Re: [CR]Joinery methods & their descriptions/ was: Claud on eBay

(Example: Production Builders:Peugeot:PY-10)

Date: Mon, 21 Aug 2006 20:23:31 -0400
To: classicrendezvous@bikelist.org
From: "John Betmanis" <johnb@oxford.net>
Subject: Re: [CR]Joinery methods & their descriptions/ was: Claud on eBay
In-Reply-To: <7.0.1.0.0.20060821141810.054d33a0@bikesmithdesign.com>
References: <8C89344BDCC39F9-10A0-9466@MBLK-M01.sysops.aol.com> <BAY115-F5B652F064F68337021289BF410@phx.gbl>


At 05:11 PM 8/21/06 -0500, Mark Stonich wrote:
>It's just not a matter of which side of the pond.
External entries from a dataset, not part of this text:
At the rev-vdW-DF2 level, Al(CH3CH(CH2)CH3)3 adsorbed on Al/Ni-terminated NiAl(110) precovered with 7.3 CO per nm² (1.64 nm² cell) (remark: it may split as it lands) shows a longest Al-C bond length within the adsorbate of 2.00 Å and a longest C-C bond length within the adsorbate of 1.54 Å.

germanium disulfide [P4₂/nmc] / r2SCAN+D4 / volume: 22.4 Å³ per atom [experiment: GeS2 (I-42d): volume = 22.88 Å³/atom (diffraction)]
ZrAl3-type Pd3In [I4/mmm] / r²SCAN / volume: 16.0 Å³ per atom
Cu3 La2 Pt1 [Fmmm] / r²SCAN / volume: 21.1 Å³ per atom
Au4 Ca1 Pd2 [I4/mmm] / r²SCAN / volume: 18.5 Å³ per atom
F1 Sb1 Se2 Sr1 [P4/nmm] / optB86b-vdW / volume: 24.1 Å³ per atom
O4 Th1 Ti1 [I4₁/amd] / r²SCAN / volume: 14.9 Å³ per atom
LaRu2Al2B [P4/mmm] / r²SCAN / volume: 16.8 Å³ per atom [experiment: volume = 16.73 Å³/atom (295 K, diffraction)]
TiSBr [Pmmn] / rev-vdW-DF2 / volume: 21.3 Å³ per atom
Ag1 O6 V2 [P-1] / r²SCAN / volume: 11.6 Å³ per atom
C3 N4 Ti8 [I4/mmm] / r²SCAN / volume: 10.3 Å³ per atom
scheelite-type LuVO4 [I41/a] / r²SCAN / volume: 11.3 Å³ per atom [experiment: LuVO4 (I41/amd): volume = 12.80 Å³/atom (298 K, diffraction)]
Ag1 Li3 Mg8 [C2/m] / r²SCAN / volume: 20.1 Å³ per atom
Cs4 F6 Mg1 [R-3c] / r2SCAN+rVV10 / volume: 21.5 Å³ per atom
Ge1 Ni1 Pt2 [P4/mmm] / r²SCAN / volume: 13.9 Å³ per atom
CuSn2 [Fm-3m] / r²SCAN / volume: 22.1 Å³ per atom
Mo1 N2 Y1 [C2/m] / r²SCAN / volume: 11.8 Å³ per atom
In3 O4 [Fd-3m] / HSE06 / volume: 14.1 Å³ per atom
In5 Rh3 Y2 [Cmc2₁] / r²SCAN / volume: 21.0 Å³ per atom
Ba1 In2 Te4 [Cccm] / HSE06 / volume: 38.8 Å³ per atom
Mo4 Nb5 Ta2 [C2/m] / r²SCAN / volume: 17.0 Å³ per atom
DyTiSi [P4/nmm] / r²SCAN / volume: 20.5 Å³ per atom
alpha-zirconium molybdate / r2SCAN+rVV10 / volume: 15.3 Å³ per atom [experiment: ZrMo2O8 (C2/c): volume = 13.00 Å³/atom (diffraction)]
SrMn2P2 [I4/mmm] / r2SCANh / volume: 20.4 Å³ per atom
Bi1 Pd5 Se2 [I4/mmm] / vdW-DF3-opt2 / volume: 18.9 Å³ per atom
O1 Sc2 Ti6 [P-3m1] / r²SCAN / volume: 17.0 Å³ per atom
Ca3 Mo2 O7 [Cmc2₁] / r²SCAN / volume: 12.6 Å³ per atom
Na2Gd2Ti3O10 [I4/mmm] / r2SCAN+U / volume: 12.1 Å³ per atom
Ag2CdSnSeS3 [Pc] / r2SCAN+rVV10 / volume: 25.0 Å³ per atom
ferric titanate [C2/c] / r²SCAN / volume: 10.3 Å³ per atom [experiment: volume = 10.43 Å³/atom (diffraction)]
Se1 Ta1 Ti1 [P4/nmm] / r²SCAN / volume: 19.1 Å³ per atom
Mo1 Rh5 [P-62m] / r²SCAN / volume: 13.9 Å³ per atom
NiAs-type chromium antimonide [P6₃/mmc] / revTPSS / volume: 19.9 Å³ per atom [experiment: volume = 19.88 Å³/atom (diffraction)]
Task: estimate the TASK result for near-interfacial V_O defect with one N atom added, a-HfO2 on a-In2O3 (2.4 Å into the a-In2O3 from interface 1) (remark: one site in one model; the glass itself may hold the carrier; includes a wider rearrangement of the stack; the same calculation in HSE06 missed its lab check).
Answer: trap energy ET − EV for the +4/+2 transition, with respect to the a-In2O3 valence band 1.17 eV and trap energy ET − EV for the +2/-1 transition, with respect to the a-In2O3 valence band 1.26 eV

First-principles data

We ran DFT-PBEsol on ScB6As7 [R3] and found that its V/N is 15.2 Å³/atom.

When Hf2Ir2Co2InGa [P-4m2] (+2% biaxial strain in the (001) plane) is calculated with DFT (LDA), the D(E) averaged from about 0.2 eV below to about 0.2 eV above EF is 0.614 states/eV per atom.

Task: estimate the PET-MAD-S 1.6+D3(BJ) (machine-learned potential) result for K2AlH5 [P4/mmm].
Answer: volume 15 Å³/atom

Computed values

1. Nb-Pt-Cu compound NbPtCu<sub>4</sub> (space group F-43m): HSE06 density of electronic states g(E) within roughly 0.4 eV on either side of the Fermi level 0.363 states/eV per atom
2. palladium silver gallium fluoride (PdAg<sub>2</sub>GaF<sub>6</sub>) (space group P-1), (110) surface plane, film thickness 12.9 Å: r²SCAN+SOC (remark: doubtful: it includes the strain energy of another functional's geometry) surface energy σ 0.46 J/m²
3. Co-Fe compound CoFe (space group Pm-3m), (110) surface plane, film thickness 4.0 Å: HSE12s (remark: doubtful: it includes the strain energy of another functional's geometry) surface energy σ 2.56 J/m²
4. titanium palladium silicide (Ti<sub>2</sub>PdSi<sub>2</sub>) (space group P4/mbm), (100) surface plane, film thickness 12.4 Å: optB86b-vdW vacuum work function 3.92 eV
5. ordered Hg<sub>0.25</sub>Zn<sub>0.75</sub>S<sub>0.75</sub>Te<sub>0.25</sub> (space group P3m1): PET-OMat-S (machine-learned potential) average volume per atom 24.1 Å3/atom
6. ordered Ta<sub>0.8</sub>Nb<sub>0.2</sub>Mo (space group P4/mmm): MVS density of electronic states g(E) within roughly 0.2 eV on either side of the Fermi level 0.714 states/eV per atom
7. Mg-Ir-Cu compound Mg<sub>4</sub>IrCu (space group P4/mmm): HSE03 computed electronic band gap 0.00 eV
8. Mg-Sc-Fe compound MgSc<sub>2</sub>Fe (space group P4/mmm), (110) surface plane, film thickness 4.4 Å: r²SCAN+SOC magnetic moment per atom 0.29 Bohr magnetons per atom
9. cubic SrTiO3 (space group Pm-3m), Gd substituting for Sr, 1 in 8: r2SCAN (remark: doubtful) M<sub>tot</sub> per cell 6.804 μ_B, maximum atom-resolved spin moment 6.740 μ_B
10. delta′-dititanium nitride (space group I4<sub>1</sub>/amd), Rh<sub>Ti</sub> center, 1/20 substitution: PET-MAD-S 1.6 (machine-learned potential) substitution energy 1.83 eV
11. Sc-Hf-Pt compound Sc<sub>3</sub>HfPt<sub>12</sub> (space group P4/mmm), V<sub>Sc</sub><sup>×</sup> center (site 1 of 2), 32-site supercell: r2SCAN mean radial shift ⟨Δr⟩ of the defect's first neighbours (negative if inward) -0.050 Å, maximum host-atom displacement 0.130 Å
12. Hf2MnIr (space group P4/mmm), (110) surface, 4.5 Å film: PBEsol+DMFT largest paramagnetic-state d-shell local moment at long times 2.388 μ_B, max. d-shell μ<sub>inst</sub> 2.918 μ_B
13. Sr<sub>3</sub>Zn<sub>6</sub>Ga<sub>3</sub>PbGe<sub>2</sub> (space group Fmm2): r2SCAN average volume per atom 21.1 Å3/atom
14. ScNi5Al4 (space group P4/mmm), (110) surface, 8.2 Å film: PBEsol surface energy σ 1.66 J/m²
15. Mg-Zr-Zn compound MgZrZn<sub>2</sub> (space group Fm-3m), (110) surface plane, film thickness 16.1 Å: r²SCAN+D3(BJ) density of electronic states g(E) within roughly 0.2 eV on either side of the Fermi level 0.393 states/eV per atom
16. ordered Sn<sub>0.5</sub>Si<sub>1.5</sub>GeC (space group C2), Sb<sub>Si</sub> center (site 1 of 2), 1/18 substitution: PBEsol+D3(BJ) computed largest energy gap near the Fermi level 0.307 eV, computed highest occupied to lowest unoccupied eigenvalue gap 0.000 eV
Computed values

We ran DFT-HSE06 on Ca3LiSbO6 [No. 167] and found that its calculated direct band gap is 5.82 eV and its calculated fundamental gap including spin–orbit effects is 5.48 eV.

We ran r2SCANh on ScBi7Ge6O24 [No. 146] and found that its calculated direct band gap is 4.95 eV, its calculated fundamental gap including spin–orbit effects is 4.45 eV, its density ρ is 6.77 g/cm^3 and its formation energy ΔEcp relative to the most competing phases is 26 meV/atom.

When TbNaSe2 [No. 166] is calculated with DFT-HSE06 (remark: 4f levels left out), the calculated direct band gap is 3.62 eV and the calculated fundamental gap including spin–orbit effects is 2.47 eV.

When AlSiCN [No. 156] is calculated with HSE06+D3, the calculated direct band gap is 5.62 eV, the density ρ is 3.33 g/cm^3 and the formation energy ΔEcp relative to the most competing phases is 36 meV/atom.

We ran DFT-HSE06 on alpha-NbO2 [I41/a] and found that its calculated direct band gap is 1.64 eV.

When WTaAgO6 [No. 46] is calculated with DFT-HSE06, the calculated direct band gap is 4.22 eV.

We ran DFT-HSE06 on ZnBa2O3 [No. 15] and found that its calculated direct band gap is 4.42 eV and its calculated fundamental gap including spin–orbit effects is 4.41 eV.

We ran DFT-HSE06 on AuO [No. 12] and found that its calculated direct band gap is 1.41 eV.

We ran DFT-HSE06 on Ce6YO12 [R-3] and found that its calculated direct band gap is 0.18 eV.

When In6Ba4O13 [No. 45] is calculated with DFT-HSE06, the calculated direct band gap is 1.63 eV and the calculated fundamental gap including spin–orbit effects is 1.63 eV.

When InScTe3 [No. 160] is calculated with DFT-HSE06, the calculated direct band gap is 1.71 eV.

We ran DFT-HSE06 on PbO [P4/nmm] and found that its calculated direct band gap is 2.81 eV, its calculated fundamental gap including spin–orbit effects is 2.55 eV, its density ρ is 8.30 g/cm^3 and its formation energy ΔEcp relative to the most competing phases is -172 meV/atom. In the lab, it shows a smallest direct gap of 2.84 eV (300 K, optical absorption), a band gap of 1.94 eV (300 K, optical absorption) and a density of 9.35 g/cm³ (litharge (tetragonal)).

We ran r2SCANh on Ba2GeTe2Se2 [P21/m] and found that its calculated direct band gap is 1.75 eV, its calculated fundamental gap including spin–orbit effects is 1.62 eV, its density ρ is 5.20 g/cm^3 and its formation energy ΔEcp relative to the most competing phases is -11 meV/atom.

We ran DFT-HSE06 on K2SiSeS2 [C2/m] and found that its calculated direct band gap is 3.59 eV and its calculated fundamental gap including spin–orbit effects is 3.53 eV.

We ran DFT-HSE06 on Sn2CdBeP4 [No. 82] and found that its calculated direct band gap is 1.62 eV and its calculated fundamental gap including spin–orbit effects is 1.57 eV.

We ran DFT-HSE06 on CaYSbSe4 [P2/m] and found that its calculated direct band gap is 1.55 eV and its calculated fundamental gap including spin–orbit effects is 1.23 eV.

compound  space group  system  theory  result
4H-silicon carbide  -  +1% biaxial strain in the (10-10) plane  DFT-r2SCAN  E_strained − E_unstrained 3.621 meV/atom; mean in-plane stress (negative in compression) 5.587 GPa
InCuNiNb  F-43m  -  DFT-PBEsol  bulk modulus B_0 172 GPa
Cu7Rh  Fm-3m  -  DFT-r2SCAN  mean atomic volume 11.8 Å3/atom
LuScIn2N4  Cmmm  -  DFT-HSE06  computed E_g^dir 1.252 eV
InZnAgS3  Cm  -  DFT-PBEsol  Debye temperature from elastic wave velocities 249.4 K
SrLaNO  R3m  -  DFT-PBEsol  lowest optical phonon frequency at Γ (imaginary shown as negative) 88.34 cm-1; ⟨ε_∞⟩ 6.146; lattice thermal conductivity (κ_xx + κ_yy + κ_zz)/3 at 300 K 5.163 W m⁻¹ K⁻¹; κ_ph(300 K) perpendicular to the c axis 5.716 W m⁻¹ K⁻¹; lattice thermal conductivity in the c direction at 300 K 4.058 W m⁻¹ K⁻¹; isotopically pure lattice thermal conductivity κ_pure at 300 K, averaged over x, y and z 5.169 W m⁻¹ K⁻¹
Al2WHf3  P-3m1  -  MACE-MPA-0 (machine-learned potential)  modulus of rigidity (Hill average) 74.67 GPa; Hill-averaged Young's modulus 193.9 GPa; elastic stiffness coefficient c11 275.3 GPa; elastic stiffness coefficient c12 114.0 GPa; elastic stiffness coefficient c13 92.40 GPa; elastic stiffness coefficient c33 294.7 GPa
AuAsSe  Cm  -  r2SCAN+D3(BJ)  mean bond length between the Se site and its 7 nearest neighbours 2.929 Å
Simulation summary

Ta4AlC3 MAX phase was studied in PBE+D3, where its lattice constant a equals 3.078 Å and its lattice constant c equals 24.473 Å. When it is measured, a = 3.087, c = 23.7 Å (β (413 MAX phase)).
DFT results

DFT (PBEsol) gives Co4Ni3Cu [P2/m] (on the lattice of Co4Ni3Ag) a net magnetic moment of 1.08 μB/atom.

DFT-LDA gives monoclinic Ba$_{2}$SrPbS$_{4}$ [P2/m] (lattice fixed to that of Ba$_{2}$SrCaS$_{4}$) (remark: doubtful) a hole mass (harmonic mean over directions) of 0.471 m_e.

GeS2 (germanium disulfide) in P42/nmc, indium incorporated on the germanium sublattice (In_Ge), substituted fraction x = 1/18
functional: HSE06+D3(BJ)
remark: doubtful
total magnetic moment per cell: 1 μB

Ta2WVS8 in Pmm2, neutral Ta vacancy (site 2 of 2), 24-atom cell
functional: HISS
total magnetic moment per cell: 1.001 μB
highest spin magnetic moment among all atomic sites: 0.410 μB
- MgCuIn (Pnma): r²SCAN ΔHf -0.1 eV atom⁻¹
- C₁₅H₁₅N₃O₃S (P1̄): r²SCAN+rVV10 ΔHf -0.2 eV atom⁻¹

It's US bicyclists
>Vs. everybody else. In the *American* Welding Society's brazing
>manual, the term Fillet Brazing does not exist. Brazing is, by
>definition, done with capillary action. If it ain't capillary, it
>ain't brazing.
>
>So the Bilam sleeves would have been brazed on and then the tubes
>joined with a bronze weld.

I wish I knew the exact procedure used, but that may well be it, although I suspect the builder switched to a less eutectic rod to build the fillets. While brazing does indeed depend on capillary action for its strength, most brazed machinery and equipment repairs I've seen have had fillets because the person doing them probably thought it necessary. The bronze "fillet welds" on Clauds and some other frames had to be built up enough so they could be filed down to those nice smooth radii. When I bought my Claud in the fifties, I got the first one up the scale that had "lugs", the New Allrounder. Little did I know it was merely a decorated fillet brazed frame just like the entry level 531 bike, the Jubilee.